A Python package implementing a new interpretable machine learning model for text classification (with visualization tools for Explainable AI :octocat:)

https://pyss3.readthedocs.io

MIT License

333 stars 44 forks source link

Custom preprocessing in Live Test #3

Closed saurabhsbora closed 4 years ago

saurabhsbora commented 4 years ago

@sergioburdisso It would be a great feature to have custom preprocessing in the Live Test. This will enable us to visually understand the words, sentences, and paragraphs that helped the model to classify a particular document after custom preprocessing.

sergioburdisso commented 4 years ago

Hi @enthussb! Sure, I overlooked this option when first coding the Live Test tool. Thank you for your suggestion :)
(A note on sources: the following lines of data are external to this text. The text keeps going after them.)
When the cubic Nb2VW (1 1 0) surface in #225 (t_film = 6.7 Å) is calculated with DFT-PBEsol, the vacuum work function is 4.76 eV.

When the trigonal Zr3VIn2C2 (11-20) surface in #156 (t_film = 4.9 Å) is calculated with DFT-PBEsol, the vacuum work function is 3.59 eV.

When the orthorhombic SrCuZn3 (1 0 0) surface in #63 (t_film = 6.0 Å) is calculated with DFT-r2SCAN, the vacuum work function is 3.44 eV.

When the tetragonal Co4Pt3Pd2Ni (1 1 0) surface in #123 (t_film = 7.5 Å) is calculated with DFT-r2SCAN, the vacuum work function is 4.94 eV.

When the hexagonal CaAg2In (10-10) surface in #194 (t_film = 4.1 Å) is calculated with SOGGA (remark: doubtful), the vacuum work function is 3.27 eV.

When the tetragonal Mg2IrSi2 (1 0 0) surface in #127 (t_film = 6.2 Å) is calculated with DFT-r2SCAN, the vacuum work function is 3.52 eV.

When the (100) surface of Hf2Ir in I4/mmm (6.5 Å film) is calculated with SG4, the vacuum work function is 3.58 eV.

When the MoSi2-type Au2Al (1 0 0) surface (t_film = 6.7 Å) is calculated with r2SCAN+SOC, the vacuum work function is 4.46 eV.

When a (010)-oriented slab of Hf2ZrIn3 (~13 Å slab cut parallel to {110} of the tetragonal parent structure, with Cd occupying the outermost In sites) is calculated with rMS-RPBEl, the vacuum work function is 3.78 eV.

When the (11-20) surface of MgSc2Se in R-3m (3.6 Å film) is calculated with DFT-PBEsol, the vacuum work function is 3.49 eV.

We ran DFT-r2SCAN on the (001) surface of Hf6Fe5Co in Immm (6.6 Å film) (remark: doubtful) and found that its vacuum work function is 4.50 eV.

We ran DFT-PBEsol on the (110) surface of MgYNiCu in F-43m (4.6 Å film) and found that its vacuum work function is 2.95 eV.

We ran vdW-DF3-opt1 on the tetragonal HfVGe (1 0 0) surface in #129 (t_film = 14.6 Å) and found that its vacuum work function is 4.33 eV.

When the tetragonal ScRu2P2 (1 0 0) surface in #139 (t_film = 4.0 Å) is calculated with DFT-HSE06, the vacuum work function is 4.77 eV.

We ran AM05 on a (110) film of ZrNi2Ga (about 8 Å thick, with Al for the outermost Ga) and found that its vacuum work function is 3.49 eV.

When a nanosheet of monoclinic HfTaNb2S8 in #12 (2-layer slab) is calculated with HSE06+D3(BJ), the vacuum work function is 5.62 eV.

When the (100) surface of CaCo2SiP in I4mm (5.7 Å film) is calculated with DFT (LDA), the vacuum work function is 4.17 eV.

We ran vdW-DF3-opt1 on the trigonal RhNi2Te6 (10-10) surface in #162 (t_film = 5.8 Å) and found that its vacuum work function is 5.24 eV.

We ran DFT-r2SCAN on a (101)-oriented slab of TaCu (~10 Å thick ({221} of the parent cubic lattice), outermost Cu replaced by Al) and found that its vacuum work function is 4.63 eV.

When the tetragonal Sc5AuAl4 (1 0 1) surface in #123 (t_film = 9.9 Å) is calculated with r2SCAN+SOC, the vacuum work function is 3.63 eV.

When the tetragonal Ti3Fe2Pd (1 1 0) surface in #123 (t_film = 8.1 Å) is calculated with r2SCAN+rVV10, the vacuum work function is 4.43 eV.

When the rhombohedral Co2Sb3 (10-11) surface in #167 (t_film = 10.5 Å) is calculated with DFT-r2SCAN, the vacuum work function is 4.64 eV.

We ran v2-sregTM on the (110) surface of Ta5Mo in P4/mmm (9.2 Å film) and found that its vacuum work function is 4.86 eV.

When the (010) surface of Ca2Pd2Bi in C2/c (11.3 Å film) is calculated with MS-PBEl, the vacuum work function is 3.41 eV.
First-principles data

compound; case; theory; remark; Bader charge of Ir (ground state) [e]; Bader charge of Ir (with the core hole, counting its charge) [e]
clean Ir(111); "surface Ir atom (bonded to 9 Ir, and to Cl and Mo of the adsorbate; 0.1 Å above the adsorbate-free surface's top heavy atom; one of 2 alike) beside intact adsorbed MoCl5, adsorbate coverage of 0.98 per nm²"; r2SCAN on r2SCAN+rVV10 geometries; may be in another magnetic state; 0.01; -0.14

I've added this feature in the new version, and also took the opportunity to incorporate some other things that were pending, namely, what's new on this version is:

The Live Test Tool now supports custom (user-defined) preprocessing methods (b50cfaf, resolved #3).
The tokenization process was improved (26fff88, 4af8e80).
The process for recognizing word n-grams during classification was improved (2ceb148).
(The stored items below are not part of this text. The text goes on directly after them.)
Compound & Symmetry & System & Theory & Remark & Vacuum work function [eV] \\
\hline
CoFe$_{3}$Mn & - & (010)-oriented slab, thickness t ≈ 8 Å (ordered-cell indices), Pt substitution at the outermost Mn sites & DFT-HSE06 & doubtful & 4.8 \\
ZnRh$_{2}$Ta (100) surface & I4/mmm & 10.2 Å thick & DFT-PBEsol & - & 4.7 \\
HfTa4Nb5 & P4/mmm & (101) surface, 12.9 Å film & DFT-HSE06 & - & 3.7 \\
MoTi$_{4}$ (001) surface & P2$_{1}$/m & 8.0 Å thick & DFT-r2SCAN & - & 3.3 \\
Pd$_{4}$WV (110) surface & P4/mmm & 7.7 Å thick & DFT (LDA) & - & 4.8 \\
MgLa2Pt2Al3 & Cm & (010) surface, 4.3 Å film & DFT-HSE06 & - & 3.4 \\
NiAl2 & C2/m & (100) surface, 12.8 Å film & DFT-PBEsol & - & 4.5 \\
V$_{5}$Ge (100) surface & Cmmm & 6.2 Å thick & BLYP & - & 4.0 \\
ZnSr$_{4}$Ba (110) surface & P4/mmm & 8.5 Å thick & DFT-HSE06 & - & 2.6 \\
Sc2PdCu2 & P4/mbm & (100) surface, 13.7 Å film & DFT-HSE06 & - & 3.1 \\
ReWS$_{4}$ & - & two-dimensional structure & TASK & - & 4.0 \\
Al$_{3}$Cu$_{2}$CoZrSc$_{2}$ (010) surface & Amm2 & 17.0 Å thick & DFT-PBEsol & - & 3.4 \\
Ti$_{2}$ZrHfN$_{4}$ (11$\bar{2}$0) surface & R$\bar{3}$m & 6.2 Å thick & DFT-HSE06 & - & 2.9 \\
MnRhSe$_{4}$ & P2/m & two-dimensional structure, layer count 1 & MS0 & - & 5.6 \\
B2 iron monosilicide (110) surface & - & 13.5 Å thick & r2SCAN+rVV10 & - & 5.0 \\
SnAg$_{6}$Sr$_{2}$ & - & (10$\bar{1}$0)-oriented slab, thickness t ≈ 10 Å (ordered-cell indices), Au substitution at the outermost Ag sites & sX-LDA & - & 3.0 \\
Au$_{2}$MgCa (110) surface & P4/mmm & 7.2 Å thick & DFT-r2SCAN & - & 3.3 \\
Ni$_{3}$Ru$_{4}$ (001) surface & C2/m & 7.6 Å thick & DFT (LDA) & - & 4.8 \\
Rh$_{3}$V$_{2}$ (001) surface & Immm & 13.7 Å thick & DFT-HSE06 & - & 3.9 \\
Au$_{5}$Ta (100) surface & C2/m & 11.9 Å thick & DFT-PBEsol & - & 4.7 \\
RhHfAs (10$\bar{1}$0) surface & P$\bar{6}$2m & 22.9 Å thick & r2SCAN+D3(BJ)-ATM & - & 3.7 \\
AlCu$_{2}$Pt (010) surface & C2/m & 4.2 Å thick & DFT-r2SCAN & - & 4.3 \\
Ca2RhGeSn & No. 12 & (0 1 0) facet, 4.4 Å film & DFT-r2SCAN & - & 3.3 \\
V$_{5}$Se$_{4}$ (101) surface & I4/m & 12.3 Å thick & r2SCAN+SOC & doubtful: the cells may differ in a second way, such as a distortion that only some of them made, so their differences needn't come from the stated change & 4.0 \\
BiSc$_{6}$O$_{12}$ (10$\bar{1}$1) surface & R$\bar{3}$ & 11.9 Å thick & DFT-PBEsol & - & 6.5 \\
ScSrAs (101) surface & P4/nmm & 11.6 Å thick & DFT-r2SCAN & - & 3.4 \\
Mg5Rh6Bi & - & (010) film, about 13 Å thick ({110} on the underlying cubic axes), with Cd for the outermost Mg & MGGAC & - & 4.5 \\
In$_{6}$Ni$_{4}$La (100) surface & I$\bar{4}$2m & 10.0 Å thick & BEEF-vdW & - & 4.3 \\
PtSbSe (11$\bar{2}$0) surface & P3m1 & 15.5 Å thick & DFT-HSE06 & - & 5.1 \\
PtAg3Zn4 & - & (110) film, about 8 Å thick & DFT-r2SCAN & doubtful & 4.5 \\
AlAg$_{8}$ (100) surface & I4/mmm & 8.5 Å thick & r2SCAN+D4 & - & 4.2 \\
ordered Mn$_{2}$Ga$_{0.5}$Al$_{0.5}$ & - & (100)-oriented slab, ~8 Å thick ({110} of the parent tetragonal lattice), outermost Al replaced by Si & DFT-HSE06 & doubtful & 4.3 \\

Update your package version using the pip install -U pyss3 to the new version (0.5.8). To make things easier for you, I've created a new Jupyter Notebook in the examples folder in which is shown how to work incorporate user-defined preprocessing functions to the Live Test tool visualizations for you to follow if you want: using_custom_preprocessing.ipynb

Let me know if everything worked OK :coffee:

sergioburdisso commented 4 years ago

@all-contributors would you add @enthussb for ideas to the README file? it helped to make this project better by suggesting this cool feature :+1:

allcontributors[bot] commented 4 years ago

@sergioburdisso

I've put up a pull request to add @enthussb! :tada:

saurabhsbora commented 4 years ago

@sergioburdisso I updated the package and ran the code. Everything is working fine, although my accuracy has been reduced quite a bit. I guess it might be due to the latest n-gram and tokenization changes. Could you please have a look at that?

sergioburdisso commented 4 years ago

I was about to tell you to perform a hyperparameter optimization using the Evaluation.grid_search() function but then I realized that I didn't include a "prep" argument to disable the default preprocessing. As a consequence, users won't be able to perform any hyperparameter optimization using only their custom preprocessing method. I'll work on that and add the "prep" parameter to the grid_search(), test, and kfold_cross_validation functions of the Evaluation class. I'm sorry for forgetting to add this in the first place :cry:. I'll notify you as soon as the new version is released.

saurabhsbora commented 4 years ago

Okay no problem 👍, till then I can work on the previous version where I had achieved great accuracy!

sergioburdisso commented 4 years ago

I've just finished making those changes and released the new version (0.5.9). I've also updated the notebook adding a section for "Hyperparameter Optimization". Try performing hyperparameter optimization similar to what I did in that notebook and let me know. In case you are still getting bad accuracy, please share some more details, like part of the actual code, the actual accuracy before and after the changes, etc. It would be much easier to try to help that way. I hope you achieve great accuracy again :cry: :crossed_fingers: :four_leaf_clover:

saurabhsbora commented 4 years ago

Sure I will check the updated package and revert.